What Analysts Are Watching

Beyond the headline delivery number, analysts will scrutinize several key metrics in Tesla's release:

Production vs. Delivery Gap

A growing gap between vehicles produced and vehicles delivered could indicate inventory building or demand softness. Conversely, if production significantly outpaces deliveries, it might suggest manufacturing efficiency gains or preparation for a new model launch.

Geographic Breakdown

Performance in China, Tesla's second-largest market, will be particularly important. Any significant year-over-year declines in Chinese deliveries would reinforce concerns about competitive pressures from domestic manufacturers.

Model Mix

The proportion of higher-margin Model S and Model X deliveries versus the mass-market Model 3 and Model Y will affect profitability, even if total volumes disappoint.

Management's Challenge

When Tesla reports full fourth-quarter earnings in late January, CEO Elon Musk and the executive team will face pointed questions about the path back to volume growth. Investors will want to hear:

  • Guidance for 2026 deliveries
  • Pricing strategy in a more competitive environment
  • Timeline for new, more affordable models
  • Progress on autonomous driving technology
  • Plans to address manufacturing overcapacity

The Bigger Picture

Tesla's current predicament represents a inflection point for the company. After years of defying skeptics with rapid growth and industry disruption, Tesla now faces the challenge of maturing from a high-growth disruptor into a sustainable, profitable automaker—while simultaneously trying to transform into an AI and robotics company.

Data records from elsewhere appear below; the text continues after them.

DFT results

Q: What does DFT (r2SCAN) give for Nb3Mn2Al3 (Immm) (remark: metallic, and in good metals electrons carry most of the heat)?
A: The B/G is 2.40, the speed of sound (longitudinal) is 5.58 km s⁻¹, the transverse sound velocity is 2.89 km s⁻¹, the Debye velocity is 3.23 km s⁻¹, the TD is 383 K and the minimum lattice thermal conductivity is 1.0 W/(m K).

Task: estimate the DFT (r2SCAN) result for Rb2Mo3O10 (C2/c).
Answer: B/G 2.39, speed of sound (longitudinal) 3.04 km s⁻¹, transverse sound velocity 1.58 km s⁻¹, Debye velocity 1.77 km s⁻¹, TD 202 K and minimum lattice thermal conductivity 0.51 W/(m K)

Task: estimate the r2SCAN+rVV10 result for Ba3Pd2As3 (Cmcm) (remark: metallic, and in good metals electrons carry most of the heat).
Answer: B/G 1.95, speed of sound (longitudinal) 3.77 km s⁻¹, transverse sound velocity 2.08 km s⁻¹, Debye velocity 2.32 km s⁻¹, TD 230 K and minimum lattice thermal conductivity 0.49 W/(m K)

Task: estimate the DFT (r2SCAN) result for Cr2B (C2/m) (remark: metallic, and in good metals electrons carry most of the heat).
Answer: B/G 1.67, speed of sound (longitudinal) 8.90 km s⁻¹, transverse sound velocity 5.14 km s⁻¹, Debye velocity 5.70 km s⁻¹, TD 806 K and minimum lattice thermal conductivity 2.4 W/(m K)
When Cr2B (Cr2B intermetallic, Fddd) is measured, the Debye temperature is 804 K (calorimetric, heat capacity).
Computed values

compound & space group & case & functional & remark & result \\
\hline
NbS (niobium monosulfide) & No. 187 & (11-20) facet, 8.2 Å film & MS2 & - & density of states within about 0.2 eV of the Fermi level 0.784 states/eV per atom \\
HfCo & - & thin (110)-oriented layer, about 9 Å thick & optB88-vdW & - & density of states within about 0.2 eV of the Fermi level 0.701 states/eV per atom \\
SnSiGe2 & No. 156 & - & LDA & doubtful & density of states within about 0.2 eV of the Fermi level 0.077 states/eV per atom \\
KHg2 & No. 74 & - & GGA-PBEsol & - & density of states within about 0.2 eV of the Fermi level 0.526 states/eV per atom \\
PbSiGe2 & No. 160 & - & PBE+rVV10L & - & density of states within about 0.2 eV of the Fermi level 0.139 states/eV per atom \\
(110) MoNiSi surface & No. 216 & 4.0 Å film & GGA-PBE & doubtful & density of states within about 0.2 eV of the Fermi level 0.712 states/eV per atom; largest spin moment on one atom 0.000 μB \\
(010) TiTaSi4 surface & No. 38 & 7.1 Å film & GGA-PBE & - & density of states within about 0.2 eV of the Fermi level 0.449 states/eV per atom \\
GaSnTe2 & P4/mmm & (110) surface, 6.1 Å film & GGA-PBEsol & - & density of states within about 0.2 eV of the Fermi level 0.475 states/eV per atom \\
Zr2Ti3N5 & C2/m & (100) surface, 9.0 Å film & GGA-PBE & - & density of states within about 0.2 eV of the Fermi level 0.524 states/eV per atom \\
(0001) α-titanium surface & - & 4.6 Å film & r²SCAN & - & density of states within about 0.2 eV of the Fermi level 1.982 states/eV per atom \\
Pt3Se4Te2 & No. 156 & nanosheet, 1 layer & rev-vdW-DF2 & - & density of states within about 0.2 eV of the Fermi level 0.270 states/eV per atom \\
(0001) Ni2In3 surface & No. 164 & 15.7 Å film & AM05 & - & density of states within about 0.2 eV of the Fermi level 0.344 states/eV per atom \\
(11-20) WC-type niobium mononitride surface & - & 8.8 Å film & PBE+rVV10L & - & density of states within about 0.2 eV of the Fermi level 0.545 states/eV per atom \\
TiNbGe2 & No. 65 & - & GGA-PBEsol & - & density of states within about 0.2 eV of the Fermi level 0.590 states/eV per atom; shear modulus (Hill average) 63.75 GPa; Young's modulus (Hill average) 167.1 GPa \\
Co & Fm-3m & (111) surface, 10.2 Å film & optB88-vdW & - & density of states within about 0.2 eV of the Fermi level 1.180 states/eV per atom; spin polarisation near the Fermi level -73.92 %; largest spin moment on one atom 1.687 μB \\
(100) RuPtO4 surface & No. 65 & 9.7 Å film & GGA-PBE & - & density of states within about 0.2 eV of the Fermi level 0.579 states/eV per atom; spin polarisation near the Fermi level 7.90 %; largest spin moment on one atom 0.267 μB \\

{"formula": "Zn₄GeBr₄", "sg": "P-43m, #215", "xc": "PBE", "volume [Å³ per atom]": 28}
{"formula": "TaCuCoAl", "sg": "P4mm", "xc": "PBEsol", "lowest zone-centre optic mode frequency (negative when imaginary) [cm⁻¹]": 136.4}
{"formula": "Hf₂PbBaO₆", "sg": "P4/mmm, #123", "case": "(001)-plane biaxial strain: -2.4%, cell clamped out of plane", "xc": "r2SCAN", "average distance from each atom to its closest neighbor [angstrom]": 2.205, "shortest Ba–X distance (X in the first shell) [angstrom]": 2.867, "distance from Ba to its farthest first-shell neighbor [angstrom]": 2.903}
{"formula": "W₃TaN₄", "sg": "Amm2, #38", "xc": "r2SCAN", "volume [Å³ per atom]": 10}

Calculated properties

CrB-type NdGa
functional: DFT (r2SCAN)
absorption cross section per unit volume of a small sphere in water from 400 to 700 nm: 17 μm²/μm³
absorption cross section per unit volume of a small sphere in water from 700 to 1350 nm: 7.3 μm²/μm³

monoclinic Cu₇Zn₃ (No. 12)
functional: DFT (r2SCAN)
bare intraband plasma frequency ħω_p: 9.00 eV
minimum unscreened plasma energy over polarizations: 8.90 eV
lowest plasmon excitation energy: 10.51 eV
localized surface plasmon resonance quality factor −ε1/ε2 at 633 nm: 5.4
solar absorptance at zero transmittance: 16 %
VLT (10 nm film): 53 %

triclinic ReH₇C₂O₅ (No. 2)
functional: r2SCAN+rVV10
theoretical direct band gap: 3.64 eV
theoretical fundamental gap including spin–orbit effects: 3.55 eV

Ca2Au6GeSi (Pmmn)
functional: DFT (r2SCAN)
volume: 21.6 Å^3/atom

trigonal Sc₄Sn₂CN (No. 164)
functional: DFT (r2SCAN)
N(EF) with SOC: 0.40 per eV per atom

tetragonal Ba₂Pt₃CuZn₄ (No. 115)
functional: DFT (r2SCAN)
interband contribution to ε2 at 0.5 eV: 54
interband contribution to ε2 at 0.75 eV: 42
interband contribution to ε2 at 1 eV: 35
interband contribution to ε2 at 1.25 eV: 30
interband contribution to ε2 at 1.5 eV: 25
interband contribution to ε2 at 2 eV: 14

tetragonal Ba₂Ag₄Zn₃Ga (No. 115)
functional: DFT (r2SCAN)
remark: metallic, and in good metals electrons carry most of the heat
K/G: 5.44
longitudinal sound velocity: 3.06 km s⁻¹
speed of sound (transverse waves): 1.17 km s⁻¹
average sound velocity: 1.33 km s⁻¹
Debye temperature θD: 139 K
theoretical minimum κL: 0.37 W/m-K

rhombohedral Pt₂AuZn (No. 166)
functional: DFT (r2SCAN)
Pt 5d PDOS per atom integrated over occupied states: 9.2
Pt 5d-band center vs. EF (occupied states): -3.23 eV
Au 5d PDOS per atom integrated over occupied states: 9.7
Au 5d-band center vs. EF (occupied states): -4.33 eV
Zn 3d PDOS per atom integrated over occupied states: 10
Zn 3d-band center vs. EF (occupied states): -7.54 eV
Calculated properties

r2SCAN+rVV10 gives a substrate-free ZrO2 film with a thickness of 6 cation layers, cut parallel to the (001) plane of the polar Pca21 crystal (polarized along c, with F⁻ adsorbates on the positive surface and fluorine substituted for oxygen on the negative, each at a coverage of 1 per 27 Å²) (remark: not checked against measurements; the k-mesh can miss a band edge) an electron affinity χ of the positively poled surface, referenced to the bulk conduction band minimum of 2.22 eV and an Eea relative to the bulk conduction-band edge (negatively polarised face) of 3.29 eV.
Simulation summary

Within r²SCAN, quasi-harmonic to first order, ScWMo₂ [P4/nmm] is found to have an α_c (300 K, r²SCAN) of 6.6 ppm/K.
Ti3Au2C2 [R-3m] was studied in r²SCAN, quasi-harmonic to first order, where its α_c (300 K, r²SCAN) equals 12.4 ppm/K.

DFT results

compound & space group & system & method & remark & mean electron mass [electron masses] \\
\hline
beta-TeO2 & Pbca & -4.5% biaxial strain in the (001) plane & r2SCAN+D3(BJ) & - & 0.50 \\
YSc$_{3}$In$_{2}$N$_{6}$ & Amm2 & (001) in-plane biaxial strain of -3.6% & PBEsol & doubtful & 0.30 \\
LiHg$_{2}$InSe$_{2}$S$_{2}$ & P$\bar{4}$ & (001) in-plane biaxial strain of +2% & PBEsol & - & 0.09 \\
ZnGaAlS4 & I-4 & at 2 GPa & PBEsol & - & 0.32 \\
Pb$_{4}$Sn$_{2}$S$_{3}$Se$_{3}$ & Cm & - & MS-PBEl & - & 0.14 \\
Ba$_{2}$SnTe$_{3}$ & P$\bar{3}$m1 & - & PBEsol & - & 0.24 \\
La$_{2}$TaNbO$_{8}$ & C2 & (100) in-plane biaxial strain of +1.6% & TASK & - & 2.68 \\
GeBr$_{4}$ (tetrabromogermane) & I$\bar{4}$2m & at 6 gigapascals & PBEsol+D3 & - & 0.53 \\
KCuSe & P4/nmm & - & PBEsol & doubtful: the gap is so narrow that the bands may be inverted & 0.09 \\
YSc$_{2}$AlN$_{4}$ & Cm & - & PBEsol & doubtful: the gap is so narrow that the bands may be inverted & 0.25 \\
alpha-stannous selenide & - & under +3.6% shear between [100] and [010] & rev-vdW-DF2 & - & 0.14 \\
BaHSeI & P6$_{3}$mc & - & r2SCAN & - & 0.71 \\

formula  symmetry  case  theory  work function [eV]
tetragonal BaAu2Sn2(112)  No. 129  -  r2SCAN  3.7
tetragonal Ta2Se(001)  No. 129  -  r²SCAN+rVV10  3.8
trigonal Mn2Co3Al(10-12)  No. 164  -  r2SCAN  4.6
tetragonal Rh3ZnAl2(110)  No. 123  -  r2SCAN  4.7
Fe2Ni5Ga  Fmmm  (001) surface  r2SCAN  4.7
tetragonal Hf2Si(101)  No. 140  -  r²SCAN+rVV10  3.5
orthorhombic Y3PdO(041)  No. 63  -  r2SCAN  3.1
orthorhombic HfNbAs(112)  No. 62  -  r2SCAN  3.9
monoclinic YMoB3(111)  No. 11  -  r2SCAN  3.7
rhombohedral Hf2NiGa3(02-21)  No. 166  nonmagnetic calculation  PBEsol  4.2
orthorhombic Sc2ZrN3(105)  No. 71  -  r2SCAN  1.9
TiNbAlC  P63mc  (10-10) surface  r2SCAN  4.1
rhombohedral Sc2BiS(10-14)  No. 166  -  r2SCAN  3.6
orthorhombic Zr4CuO2(010)  No. 63  -  r2SCAN  3.3
La3Sb2S  P-3m1  (01-13) surface  r²SCAN+rVV10  3.1
B20 FeGe(100)  -  -  r2SCAN  4.5
monoclinic Ta2NbC2(11-1)  No. 15  -  r2SCAN  3.6
Zr2TiN2  C2/m  (20-1) surface  r2SCAN  3.0
Hf2Au  I4/mmm  (107) surface  r2SCAN  4.0
orthorhombic TaAl(111)  No. 65  -  r2SCAN  4.7
rhombohedral Mn6Rh6Ga3Ge(11-20)  No. 166  -  r2SCAN  4.5
monoclinic LiSrCu(401)  No. 12  -  r2SCAN  2.7
monoclinic Ca2Cu7Al3(100)  No. 10  -  r2SCAN  3.9
rhombohedral HfTa3C4(01-18)  No. 166  -  r2SCAN  3.4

First-principles data

Ba3In2O6 [I4/mmm, tetragonal], uniaxial strain ε = -1% along [110]
functional: r²SCAN50
calculated smallest direct gap: 5.832 eV

Cu3ZnGa2 [P4/mmm, tetragonal], keeping the Ir3ZnGa2 lattice
functional: r²SCAN
calculated band gap: 0.0 eV

RhIrNi2Al4 [Pmm2]
functional: GGA-PBEsol
elastic Debye temperature: 383.3 K

LaCu2InO4 [P-3m1, trigonal], ε_biax = -3% in the (0001) plane
functional: HSE06
calculated smallest direct gap: 2.695 eV
energy relative to the unstrained cell: 15.95 meV/atom
mean in-plane stress, positive in tension: -5.470 GPa

ZnCN2 [R-3m, rhombohedral]
functional: PET-OMat-S (machine-learned potential)
bulk modulus: 100 GPa

LaBi4AgS8 [R3m, rhombohedral]
functional: PET-OMat-S (machine-learned potential)
volume: 29 Å³ per atom

MnAlSi [Pnma, orthorhombic]
functional: PET-OMat-S (machine-learned potential)
shear modulus (Hill average): 131.9 GPa
Young's modulus (Hill average): 319.2 GPa
Poisson's ratio (Hill average): 0.210
longitudinal speed of sound in a polycrystal: 8.464 km/s
transverse speed of sound in a polycrystal: 5.129 km/s
elastic Debye temperature: 734.2 K

B2 RhAl [Pm-3m, cubic], ε_biax = -3% in the (110) plane
functional: rev-vdW-DF2
lowest optical phonon at the zone centre (negative if imaginary): 255.7 cm⁻¹

ordered Mg0.25Hg0.75S [I-42m, tetragonal]
functional: r²SCAN
lowest optical phonon at the zone centre (negative if imaginary): 25.53 cm⁻¹

Sr2AuAs [R3m, rhombohedral]
functional: LDA
volume: 30 Å³ per atom

Mg4PdCu [I422]
functional: LDA
formation energy: -0.3 eV per atom

TiCo2ZnGe2 [P-3m1]
functional: vdW-DF2
volume: 15 Å³ per atom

The market's continued confidence in Tesla's stock price suggests investors believe the company can execute this transition successfully. However, consecutive years of delivery declines put pressure on management to demonstrate that the AI and autonomy vision isn't just a compelling narrative, but a achievable business plan.

As the Q4 delivery numbers arrive today, they will provide important data points in assessing whether Tesla's best growth days are behind it—or whether the company is simply in a temporary transition before its next phase of expansion.